What possible objections could there be. I can think of a very good reason for objecting to the diversion of the footpath! Although it would only add a short distance to the walk from Hillside, and its No.18 bus stop, to the existing flats and the nursery school (in the church building) in Morland Gardens, anyone having to take that walk would be subject to much greater air pollution danger. Instead of following the route alongside the present wall of “Altamira” / Brent Start College, with the trees of the Community Garden between pedestrians and Brentfield Road, walkers would have to go via the busy junction at the top of Hillside, which is one of the worst air quality locations in the borough.

 

The footpath between “Altamira” and the Community Garden, April 2021.
(Photo by Margaret Pratt)

 

Brent Council’s development of 1 Morland Gardens will be delayed, and the delay will be the fault of Council Officers. How long the delay will be remains to be seen. Hopefully, it may even be long enough for Brent Council to realise what a bad idea this scheme (and the demolition of a valuable heritage asset it involves) is, and to think again.


Philip Grant.

 


 

FOOTNOTE: Following publication WM received the following anonymous comment that I publish here as it includes photographs:

Brent Council vs. Moreland Gardens and the surrounding locale 

 

One shouldn't forget just how green and special this very busy A404 junction in Stonebridge is - where Hillside meets Brentfield. Obviously our predecessors in Brent recognised the site as being special as can be seen by the imposing architecture surrounding the junction.

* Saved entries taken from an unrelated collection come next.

First-principles data

With SevenNet-l3i5 (machine-learned potential), we obtain for Ca2 Cd1 Se3 [Immm] a volume per atom of 27 A^3/atom.

Calculations on ordered HgS0.4Te0.6 [Imm2] with PET-OMat-S+D3(BJ) (machine-learned potential) yield a volume per atom of 31 A^3/atom.

When TiIr3 (Pm-3m) is measured, the volume is 14.36 Å³/atom (diffraction). With r2SCAN+rVV10, we obtain for L12 TiIr3 [Pm-3m] a volume per atom of 14 A^3/atom.

With PET-MAD-S 1.6 (machine-learned potential), we obtain for Hg2 Li2 P1 Sb1 [R3m] a volume per atom of 22 A^3/atom.

Calculations on Mn1 Na2 O2 [P-3m1] with PBEsol yield a volume per atom of 14 A^3/atom.

With SevenNet-0 (machine-learned potential), we obtain for Fe2InGe [Fm-3m] (remark: not the ground state) a volume per atom of 14 A^3/atom.

With PBEsol+D3, we obtain for KLiCu2Br4 [I222] (-1% uniaxial strain along [010]) a volume per atom of 24 A^3/atom.

Calculations on Fr2Cs3NaH6 [Cm] with r2SCAN+SOC yield a volume per atom of 30 A^3/atom.

With PBEsol, we obtain for Al1 As1 P3 Sb3 [Amm2] a volume per atom of 21 A^3/atom.

Experiment gives unstrained NbN (P63/mmc) a volume of 10.55 Å³/atom (diffraction). With LDA, we obtain for anti-NiAs-type NbN (+1.5% [1-100] uniaxial strain) a volume per atom of 11 A^3/atom.

With r2SCAN+D3(BJ)-ATM, we obtain for Cu2GeS3 [Imm2] a volume per atom of 18 A^3/atom.

Calculations on Al2 As1 In1 P2 [I-4m2] (biaxially strained by -4.5% in the (110) plane) with SG4 yield a volume per atom of 22 A^3/atom.

With r2SCAN, we obtain for Be1 Br1 I3 Na2 [Cm] a volume per atom of 35 A^3/atom.

With PBEsol, we obtain for ordered AlAs0.2Sb0.8 [R3m] (at 3 GPa) a volume per atom of 27 A^3/atom.

Calculations on ordered Sn0.125Si0.375Ge0.5 [P3m1] (at 1.5 GPa) with GFN1-xTB (tight binding) yield a volume per atom of 24 A^3/atom.

With BEEF-vdW, we obtain for YHfPt4Ge2 [P-6m2] a volume per atom of 18 A^3/atom.

With PET-OMAD-S (machine-learned potential), we obtain for chalcopyrite ZnSnSb2 (biaxially strained by +2.4% in the (001) plane) a volume per atom of 32 A^3/atom.

When ZnSnAs2 (I-42d) at ambient pressure is measured, the volume is 25.04 Å³/atom (diffraction). Calculations on chalcopyrite ZnSnAs2 [I-42d] (at 2 GPa) with MACE-MPA-0 (machine-learned potential) yield a volume per atom of 25 A^3/atom.

Calculations on C2 Si1 Ti1 [P-4m2] (at 6 GPa) with LDA yield a volume per atom of 11 A^3/atom.

With r2SCAN, we obtain for tetragonal MnN (biaxially strained by +1.6% in the (001) plane) a volume per atom of 9 A^3/atom.

With HSEsol, we obtain for N1 Zr2 [I4_1/amd] (biaxially strained by +4.5% in the (001) plane) a volume per atom of 17 A^3/atom.

With r2SCAN, we obtain for Ac2 Cs2 S3 Se1 [Pm] (-0.8% [100] uniaxial strain) a volume per atom of 36 A^3/atom.

With LDA, we obtain for Al1 Ta3 [Cmcm] a volume per atom of 17 A^3/atom.

With HSE06, we obtain for B2 Nb1 Ta1 W2 [Pm] a volume per atom of 14 A^3/atom.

The entire junction vista and surrounding buildings should surely be protected, preserved and enhanced for coming Brent generations, perhaps grass and trees could be reintroduced on the various traffic islands.   

 

To demolish more and more heritage buildings (assets) and green space, thereby removing wildlife habitat along Brent's trumpeted bee corridors and its green ribbons (mentioned in the Borough Plan) is a travesty. By imposing modern high rise blocks (now known as multi level building I'm told) into this and other historic and green location in Brent is a crime, and in the case of this location disrespects the residents of Stonebridge and Brent as a whole. Shame on you Brent Council.

 

Brent's Heritage assets, be they listed or not, seem to mean nothing to our leaders in Brent, perhaps they don't represent us as they say they do, if they do they are deaf and blind.  They continue to tell us that these new homes (nay boxes) are for our residents and many are affordable.  How is it then that the number of Brent residents in temporary accommodation continues to rise, as does the number of families on the Council House Waiting list? Then there are the people who have to live in substandard and dangerous accommodation within the sector known as Houses of Multiple Occupation where standards can be appalling as will have been seen in reports by the Press and the Council itself.